All things considered, this doesn't look like too bad of a deal, as banks are not being released from criminal liability.
WASHINGTON -- The Obama administration, state attorneys general, and, perhaps, the nation's largest banks are close to a final settlement on the years-long struggle over allegations of massive foreclosure fraud, according to several sources familiar with the talks. And the final details of the arrangement, according to the source who revealed them, will apparently not preclude prosecutors and regulators from taking legal action against many of the common abuses during the house bubble. It remains to be seen whether all parties will ultimately sign off on the language.
The settlement is worth $25 billion, a sum which will be distributed to homeowners who were wrongfully foreclosed on as well as those who remain underwater. In addition, banks could still face future legal action over 12 specific violations.
According to someone intimate with the negotiations, there will be no legal release of the banks with respect to:
- Criminal liability.
- Tax liability
- Fair lending, fair housing, or any other civil rights claim.
- Federal Housing Finance Agency or the GSEs [Fannie Mae and Freddie Mac]

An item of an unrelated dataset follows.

0.1217, 0.5738, 0.548], ["O", 0.1676, 0.1747, 0.8132], ["O", 0.7566, 0.714, 0.875], ["O", 0.2474, 0.027, 0.9369], ["Hf", 0.4974, 0.9854, 0.8294], ["O", 0.5456, 0.621, 0.787], ["O", 0.8096, 0.1957, 0.8805], ["Hf", 0.1026, 0.7422, 0.8866], ["Zr", 0.6114, 0.7671, 0.739], ["O", 0.1583, 0.5867, 0.9055], ["O", 0.3259, 0.0012, 0.852], ["O", 0.4188, 0.757, 0.7422], ["Hf", 0.3443, 0.6672, 0.6061], ["O", 0.4502, 0.7809, 0.572], ["O", 0.3491, 0.5142, 0.9468], ["O", 0.5221, 0.0164, 0.897], ["O", 0.3599, 0.8989, 0.4902], ["O", 0.7634, 0.5369, 0.9454], ["Hf", 0.3449, 0.3331, 0.5561], ["O", 0.7263, 0.4968, 0.8407], ["O", 0.2647, 0.7931, 0.9022], ["O", 0.5175, 0.3192, 0.5706], ["Hf", 0.5945, 0.6342, 0.5586], ["O", 0.8041, 0.4826, 0.7473], ["O", 0.6112, 0.1081, 0.6828], ["O", 0.3649, 0.2614, 0.6252], ["O", 0.912, 0.2809, 0.6451]]}, "definitions": "The barrier for holes is the channel's valence edge less the insulator's, and that for electrons is the insulator's conduction edge less the channel's. By our own rule, the glass's valence edge passes over one filled level for every 20 anions, which in oxides usually puts it 0.2 to 0.7 eV under the highest, and with nitrogen can put it further. Its conduction edge passes over up to as many empty levels that are spread over fewer than ten atoms.", "run_times": ["r²SCAN and HSE06 on the channel's crystal in our DFT code (8 atoms): 46 s on 16 vCPUs (Intel Xeon).", "melt, quench and vibrations of the glass with PET-MAD, 6 runs (99 atoms): 1,323 to 3,395 s each on 4 vCPUs (AMD EPYC, Intel Xeon).", "r²SCAN relaxation of the glass in our DFT code, 6 runs (99 atoms): 97 to 280 s each on 16 vCPUs (AMD EPYC, Intel Xeon).", "levels of the glass in our DFT code, once with HSE06 and twice with dielectric-dependent PBE0, 6 runs (99 atoms): 339 to 911 s each on 16 vCPUs (AMD EPYC, Intel Xeon).", "melt and quench of the insulator on the channel with PET-MAD, 10 runs (226 atoms): 552 to 1,544 s each on 16 vCPUs (AMD EPYC, Intel Xeon).", "r²SCAN relaxation of the stack in our DFT code, 10 runs (226 atoms): 315 to 813 s each on 16 vCPUs (AMD EPYC, Intel Xeon)."]}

- CFPB claims for the period after they came into existence in July 2011
- SEC claims
- National Credit Union Association Claims
- FDIC claims
- Federal Reserve Board claims
- MERS claims
In addition, the source said, there will be preservation of the vast majority of securitization claims including all claims regarding state pension funds as well as the vast majority of the origination fraud claims from HUD, the VA and the USDA.
According to Mike Lux, who originally reported the settlement for The Huffington Post, the release will be "almost entirely confined to robosigning cases" -- meaning that banks will likely not see further punishment from the states for foreclosure fraud. Robosigning fraud is perhaps the easiest type of misconduct for prosecutors to target.
That said, their legal liabilities on the federal level remain vast, even after handing over $25 billion for homeowner relief.
The announcement is, in some regards, a victory for the few state attorneys general who, over the course of several months, refused to sign off on a quick and limited settlement with the big banks.
"I think it is fair to give [New York Attorney General] Eric Schneiderman and the other progressive attorneys general a lot of credit for holding the line," said a source intimate with the negotiations. "This is a big victory for them."